In your May 1 article on the forum you write: “Tung was followed by Dave Davis, whose views were challenged by most other speakers and by the audience. He argued that Watergate not only represented fascism but that the contradiction between democracy and fascism was the principal one in the U.S. today. As a result, he said, a section of the bourgeoisie was playing a progressive role and was to be united with in an effort to ’restore bourgeois democracy.’”

First, I did not say that Watergate represented fascism but rather that “. . .Watergate represents a fascist trend. . .” I did not say that we have fascism now but rather that “the threat to democracy–even the limited bourgeois democracy we have–is going to increase.” I spoke of the “fascist danger,” therefore I did not speak of an effort to “restore bourgeois democracy,” since I made it quite clear that we still have bourgeois democracy, limited as it is. It is wrong as a paraphrase and completely false as a quote. I spoke of defending and expanding what democracy we have. What is true is that were fascism to come to the U.S., I maintain that we would have to fight to restore democracy, a democracy which at first would not transcend the bounds of bourgeois democracy, as opposed to the view that under fascism we fight directly for socialism.

Secondly, I did not say that the bourgeoisie was playing a progressive role without qualification. I said “to a certain extent. I said that the bourgeois opposition was a “very unreliable opposition.” I said that it should be “supported to a certain extent.” I said that the left and the working class are going to have to contend with the liberal opposition for leadership of the people’s movement, because to “a certain extent it is a real opposition.”
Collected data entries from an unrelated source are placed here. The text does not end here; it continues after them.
Crystal; Symmetry; Method; Remark; Formation energy from the elements [eV/atom]
Al₃InN₂As₂; P4̄m2; GGA-PBEsol; -; -0.5
CoNiSi₂; P4/mmm; r²SCAN; doubtful: it includes the strain energy of another functional's geometry; -0.3
ZrSiC₂; P6₃mc; GGA-PBE; doubtful: it includes the strain energy of another functional's geometry; 0.0
Al₂W₃TiC₂; P3m1; SevenNet-l3i5 (machine-learned potential); -; -0.3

Calculated properties

crystal; case; method; remark; result
amorphous SiO2 with 4.1 OH/nm²; "band of the Si-O stretch of OH bonded to Si (mixed with the motion of the slab's own bonds; the lower in wavenumber of 2 such; one mode per cell) at the reacting site before the step O-H* + SiPh(OMe)3 → O-SiPh(OMe)2* + MeOH, 1.5 nm² cell"; r²SCAN+rVV10; one small patch, and a learned potential made the glass; "average bond length for the stretching mode 1.633 Å; Cartesian harmonic force constant k coupling the two atoms along their bond 25.9 eV/Å²"
amorphous InGaZnO4; "In atom (bonded to 5 O; to 6 O without the defect; 1.96 Å from the defect) at an O vacancy (charge 0; the missing O was bonded to 3 In and 1 Ga; nearest metals Ga at 1.8 Å, In at 2.0 Å, In at 2.3 Å, In at 2.6 Å and Ga at 3.6 Å)"; HSE06 on r²SCAN geometries; "such values missed their lab check, which had only other elements; a learned potential made the glass; it may ionize in a larger cell"; nuclear quadrupole interaction constant C_Q(¹¹⁵In) 94 MHz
r2SCAN run on Ba2Pt3ZnSn4 [P-4m2, tetragonal] finished: N(EF) = 0.45 per eV per atom
r2SCAN run on Mg3Ni2Sn [Fd-3m, cubic] finished: magnitude of the Ni quadrupole coupling constant = 8.25 MHz, frequency of the uppermost Ni NQR line = 4.13 MHz, Vzz(Sn) = -14.3 ×10²¹ V/m², ηQ(Sn) = 0.00
r2SCAN shifted to the HSE06 gap run on CsCl-type strontium sulfide finished: refractive index in the long-wavelength limit = 2.27, clamped-ion dielectric permittivity ε(∞) = 5.16, refractive index at 589 nm = 2.39, V-number = 13, E_onset (direct absorption, α = 1/μm) = 3.09 eV, calculated absorption onset relative to the band gap = 0.36 eV; vs observed: SrS (Fm-3m): refractive index 2.11 (at 590 nm); SrS (rock-salt, Fm-3m): electronic permittivity 4.4
HSE06 run on Li5Fe5Si7O24 [P1, triclinic] finished: calculated Eg^dir = 4.18 eV
r2SCAN shifted to the HSE06 gap run on Li8Be5(BO3)6 [P-1, triclinic] finished: index of refraction at 38° to the b-axis for a wavelength of 589 nm = 1.56, n(589 nm) at 21° from the a axis = 1.62, RI at 589 nm (54° from the c axis) = 1.62
r2SCAN+U run on MnCrO3 [P-1] finished: magnitude of the Cr quadrupole coupling constant = 3.54 MHz, frequency of the uppermost Cr NQR line = 1.96 MHz
r2SCAN run on ZnTi5N6 [C2/m] finished: enthalpy of formation = -1.61 eV atom⁻¹
r2SCAN+rVV10 run on RbPdNp2Se4 [Cmcm, orthorhombic] finished: Pd–Se nearest-neighbor distance = 2.51 Å, Np–Se nearest-neighbor distance = 2.84 Å, Rb–Se nearest-neighbor distance = 3.28 Å
r2SCAN run on Fe2CoPt2 [C2/m] finished: occupation n_3d per Fe atom = 6.5, band center ε_3d − EF of occupied Fe states = -3.33 eV, occupation n_3d per Co atom = 7.7, band center ε_3d − EF of occupied Co states = -2.40 eV, occupation n_5d per Pt atom = 9.0, band center ε_5d − EF of occupied Pt states = -3.82 eV
r2SCAN run on LiScNpS4 [Imma, orthorhombic] finished: calculated Eg = 1.20 eV
r2SCAN+U run on SrMnB2O5 [Pbca] finished: Vzz(Sr) = -6.60 ×10²¹ V/m², ηQ(Sr) = 0.92, magnitude of the Sr quadrupole coupling constant = 48.7 MHz, frequency of the uppermost Sr NQR line = 7.53 MHz, Vzz(Mn) = 1.96 ×10²¹ V/m², ηQ(Mn) = 0.59
r2SCAN run on PtAu2Zn8 [C2/m, monoclinic] finished: bare Drude plasma energy = 7.25 eV, minimum unscreened plasma energy over polarizations = 6.40 eV, lowest plasmon frequency = 12.74 eV, plasmonic FOM (−Re ε/Im ε) at 633 nm = 1.2, αs (opaque sample) = 24 %, luminous transmittance T_lum for a 10 nm thin film = 31 %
Computed values

Q: What does r²SCAN give for cobalt orthosilicate in Pnma?
A: The formation energy is -1.92 eV atom⁻¹.
As measured, it has a formation enthalpy of -353 kcal/mol, or -2.19 eV/atom (single crystal, 298 K).

Task: estimate the HSE06 result for Nb3Ir in Pm-3n.
Answer: formation energy -0.56 eV atom⁻¹

Q: What does LDA give for omeiite (OsAs2)?
A: The formation energy is -0.25 eV atom⁻¹.

Task: estimate the OFR2 result for CdI2-type hafnium ditelluride.
Answer: formation energy -0.90 eV atom⁻¹

Q: What does r²SCAN give for YbAl2 in Fd-3m?
A: The formation energy is -0.49 eV atom⁻¹.

Q: What does revPBE give for layered lithium cobalt oxide?
A: The formation energy is -1.34 eV atom⁻¹.
Experimentally, it has a formation enthalpy of -678.1 kJ/mol, or -1.757 eV/atom (powder, 298 K, high-temperature oxide melt drop solution calorimetry).

Task: estimate the SCAN result for RuSe2 in Pa-3.
Answer: formation energy -0.51 eV atom⁻¹
Measurements on RuSe2 (Pa-3) find a formation enthalpy of -160 kJ/mol (at 298 K, from decomposition pressures).

Task: estimate the r²SCAN result for sodium indate in R-3m.
Answer: formation energy -1.87 eV atom⁻¹

Task: estimate the HSE06 result for 3R-cuprous chromite.
Answer: formation energy -1.72 eV atom⁻¹
Measurements on CuCrO2 (R-3m) find a formation enthalpy of -670.8 kJ/mol (delafossite 3R, powder, 298 K, third-law analysis of literature emf data with measured heat capacity).

Q: What does B3LYP give for X2 phase yttrium orthosilicate?
A: The formation energy is -3.70 eV atom⁻¹.
In experiments on it, the formation enthalpy is -2868 kJ/mol (high-temperature drop solution calorimetry).

Q: What does r²SCAN give for scheelite-type calcium tungstate?
A: The formation energy is -2.88 eV atom⁻¹.
As measured, it has a formation enthalpy of -381.5 kcal/mol (298 K, hydrogen reduction equilibrium).

Q: What does PBEsol give for NaCl-type barium sulfide?
A: The formation energy is -2.15 eV atom⁻¹.
When it is measured, the formation enthalpy is -465 kJ/mol, or -2.41 eV/atom (293 K).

Computed values

crystal	system	functional	interatomic distance between bonded Zr and N atoms [angstrom]	minimum Zr–C bond length [angstrom]	longest Zr–C bond [angstrom]	height z (z = 0 at the top heavy atom of the adsorbate-free surface) [angstrom]
adsorbate-free Ru (0001) facet	Zr atom (bonded to 3 N and 5 C) of intact adsorbed ZrCp(NMe2)3, coverage 0.99 × 10¹⁴ cm⁻²	r2SCAN+rVV10	2.20	2.64	2.69	2.7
Calculated properties

formula & space group & case & functional & remark & substitutional energy [eV] \\
\hline
SnPt3Se8 (tin platinum selenide) & C2/m, no. 12 & substitutional antimony impurity at the platinum site (Sb_Pt) (site 1 of 2), 1 in every 6 substituted & HSE06+D3(BJ) & doubtful: it includes the strain energy of another functional's geometry & 1.20 \\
DFT results

harmonic transition-state theory on rev-vdW-DF2 gives *CH3NCCH + *O → *CH2NCCH + *OH on Ru(10-11) (remark: this method missed its lab check on barriers) a log10 of the forward rate constant in site⁻¹ s⁻¹ at 200 °C and unit coverages of -3.4, a log10 of the forward rate constant in site⁻¹ s⁻¹ at 300 °C and unit coverages of -0.7, a log10 of the forward rate constant in site⁻¹ s⁻¹ at 400 °C and unit coverages of 1.3 and a log10 of the reverse rate coefficient in s⁻¹ per surface site at 300 °C, for unit coverages of the reacting species of 4.7.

crystal & symmetry & functional & result \\
\hline
CoGe$_{2}$ & Pnnm, no. 58 & r²SCAN & mean net atomic charge of Co from Bader analysis -0.16 e; mean net atomic charge of Ge from Bader analysis 0.08 e \\
Nb$_{5}$SrO$_{8}$ & P4/m, no. 83 & r²SCAN & volume-normalized absorption cross section of a small nanosphere in water (400–700 nm) 17 μm²/μm³; volume-normalized absorption cross section of a small nanosphere in water (700–1350 nm) 4.7 μm²/μm³ \\
Cs$_{2}$PtI$_{6}$O$_{18}$ & R-3, no. 148 & r²SCAN & average volume per atom 17 Å^3/atom \\
Au$_{6}$BaGe$_{3}$ & R3, no. 146 & r²SCAN & DOS at the Fermi level (SOC included) 0.42 per eV per atom \\
Ti$_{5}$Cr$_{5}$La$_{9}$CaO$_{30}$ & P1, no. 1 & r²SCAN+U shifted to the HSE06 gap & long-wavelength refractive index 2.31; electronic contribution to the dielectric constant 5.35; real part of the complex refractive index at 589 nm 2.24; Δn(λ → ∞) 0.030; Δn at 589 nm 0.811; E$_{onset}$ (direct absorption, α = 1/μm) 1.78 eV \\
ZnRu$_{4}$Ta$_{3}$ & Pmmm, no. 47 & r²SCAN & mean net atomic charge of Ta from Bader analysis 1.30 e; mean net atomic charge of Ru from Bader analysis -1.05 e; mean net atomic charge of Zn from Bader analysis 0.28 e \\
NaAcS$_{2}$O$_{8}$ & P-1, no. 2 & r²SCAN & shortest S–O distance 1.47 Å; shortest Na–O distance 2.41 Å; shortest Ac–O distance 2.60 Å \\
Pt$_{4}$MgYSi$_{2}$ & Amm2, no. 38 & r²SCAN & Y 4d PDOS per atom integrated over occupied states 2.3; mean energy of the filled yttrium 4d states measured from the Fermi level -3.15 eV; Pt 5d PDOS per atom integrated over occupied states 9.0; mean energy of the filled platinum 5d states measured from the Fermi level -3.81 eV; Si 3p PDOS per atom integrated over occupied states 2.9; mean energy of the filled silicon 3p states measured from the Fermi level -4.71 eV \\
Y$_{4}$CTe$_{2}$Se & P2/m, no. 10 & r²SCAN & 4d-projected local density of states at the Fermi level per eV per yttrium atom 0.56; 2p-projected local density of states at the Fermi level per eV per carbon atom 0.069; 5s-projected local density of states at the Fermi level per eV per tellurium atom 0.004; 5p-projected local density of states at the Fermi level per eV per tellurium atom 0.086; 4p-projected local density of states at the Fermi level per eV per selenium atom 0.047 \\
SrPdGaSn & R3m & r²SCAN & 4d-projected local density of states at the Fermi level per eV per strontium atom 0.39; 4d-projected local density of states at the Fermi level per eV per palladium atom 0.21; 4s-projected local density of states at the Fermi level per eV per gallium atom 0.061; 4p-projected local density of states at the Fermi level per eV per gallium atom 0.39; 5s-projected local density of states at the Fermi level per eV per tin atom 0.025; 5p-projected local density of states at the Fermi level per eV per tin atom 0.51 \\
Rh$_{2}$ScSi$_{2}$ & I4/mmm, no. 139 & r²SCAN & nearest-neighbour Si–Si distance 2.34 Å; shortest Rh–Si distance 2.36 Å; shortest Sc–Si distance 3.04 Å \\
Zn$_{2}$Pt$_{3}$La$_{2}$ & Cmcm, no. 63 & r²SCAN & lightness in the CIE L*a*b* color space 75; CIELAB a* (+ red, − green) 7; b* (CIELAB color) 0.00; chroma in the CIE L*a*b* colour space 7 \\
PdHf$_{4}$ & I4/mmm, no. 139 & r²SCAN & shortest Hf–Pd distance 2.88 Å; nearest-neighbour Hf–Hf distance 3.09 Å \\
PuU$_{3}$Cs$_{2}$O$_{12}$ & R-3m, no. 166 & r²SCAN & electron mass m* in the basal (ab) plane 14 mₑ \\
Co$_{3}$CuTl$_{2}$F$_{12}$ & P1, no. 1 & r²SCAN+U & average volume per atom 15 Å^3/atom \\
IrNiCsF$_{6}$ & Imma, no. 74 & r²SCAN+U & valence-band separation E$_{v1}$ − E$_{v2}$ within the VBM spin channel 0.00 eV \\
Calculated properties

formula  case  functional  remark  activation energy from the adsorbed state [eV]  saddle-point energy relative to the separated reactants [eV]  barrier for the back reaction of the adsorbed products [eV]
SiO2(101) surface (α-cristobalite) bearing 4.9 OH/nm² as single silanols  reaction O-GaMe2* + H2O → O-GaMe(OH)* + CH4 (co-reactant's ligand exchange; following O-H* + GaMe3 → O-GaMe2* + CH4; the grafted Ga is bonded to one O and one OH of the surface), 1.63 nm² slab cell  ωB97M-V//r²SCAN+rVV10  r2SCAN+rVV10 missed its lab check on barriers  1.44  0.61  1.28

crystal	space group	system	functional	remark	result
TaNi2	I4/mmm	-	r2SCAN	-	formation energy -0.32 eV per atom
Li3BaHoO4	C2/m	-	r2SCAN	-	formation energy -2.66 eV per atom
TaBF8	C2/m	-	r2SCAN+rVV10	-	net magnetic moment 0.00 μB per atom
Ti2MoFe4Sn	P4/mmm	-	r2SCAN	-	volume 14.0 Å³ per atom
FeAlTeO6	P-421m	-	r2SCAN	-	volume 10.2 Å³ per atom
Cr4Ti5Si3O20	P1	-	r2SCAN+U	-	bulk modulus 158 GPa
AuInMoS4	P2	-	r2SCAN+rVV10	-	volume 22.6 Å³ per atom
Y4GeN3	P63/mmc	-	r2SCAN	-	volume 16.9 Å³ per atom
ordered ZnTe0.5Se0.5	Pna21	-	r2SCAN+rVV10	-	shear modulus 27 GPa; Young's modulus 70 GPa
Mg2NiP2	P21/m	-	r2SCAN+rVV10	-	net magnetic moment 0.00 μB per atom
MgSi5	P31m	-	r2SCAN	-	net magnetic moment 0.00 μB per atom
ReBrCl3	Pbca	-	r2SCAN+rVV10	-	formation energy -0.76 eV per atom
dicalcium silicate	P-42m	-	r2SCAN	-	calculated band gap 4.06 eV
BaCeCl5	C2/c	-	r2SCAN+U	the magnetic order is undecided	largest atomic moment 0.99 μB; magnetisation 0.06 T; lead of parallel spins over the best other order 0.0 meV per magnetic atom
Cs4ON10(001) slab	C2	-	r2SCAN+rVV10	perhaps lowered by a distortion	surface energy 0.30 J/m²
ErHfZnSi2	Pmm2	-	r2SCAN	-	formation energy -0.71 eV per atom
AgCuHgSiS4	I-4	-	HSE06	-	calculated least direct gap 1.46 eV
V2OCl4	P2	-	r2SCAN+U+rVV10	-	largest atomic moment 2.51 μB; magnetisation 0.00 T; lead of parallel spins over the best other order -12 meV per magnetic atom
AgAl3O5	P21/m	-	r2SCAN	-	density 4.98 g/cm³; energy above competing phases 32 meV/atom; cohesive energy 5.87 eV/atom
La4Fe5Ru	C2/m	double counting: fixed, bands: r2scan, kelvin: 600	r2SCAN+DMFT at 600 K with a fixed double counting	-	magnetic ions' share of the states at the poorer edge of the gap by DMFT, taken as 0 if there is no gap or a wide band sets it 0.00 %
Cu2NiWS6	P21	-	r2SCAN+rVV10	-	calculated band gap 0.00 eV
FeRuSi	Cmcm	-	r2SCAN	-	density 8.23 g/cm³; cohesive energy 5.56 eV/atom; states at Fermi level 0.586 per eV per atom
ordered Ge0.25Si0.75	Pmma	-	r2SCAN	-	volume 20.8 Å³ per atom
Ti2VAl	P42/mmc	-	r2SCAN	-	density 4.51 g/cm³; energy above competing phases 82 meV/atom; cohesive energy 4.62 eV/atom; states at Fermi level 1.07 per eV per atom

Thirdly, it is true that I hold to the opinion that when fascism threatens, the contradiction between fascism and bourgeois democracy becomes for the time sharper than the direct class contradiction between the proletariat and the bourgeoisie, and that a united front of some form of all these forces opposed to fascism becomes necessary. But I hold that the working class must aim at leading this united front and that it needs a genuine Marxist-Leninist party in order to do so.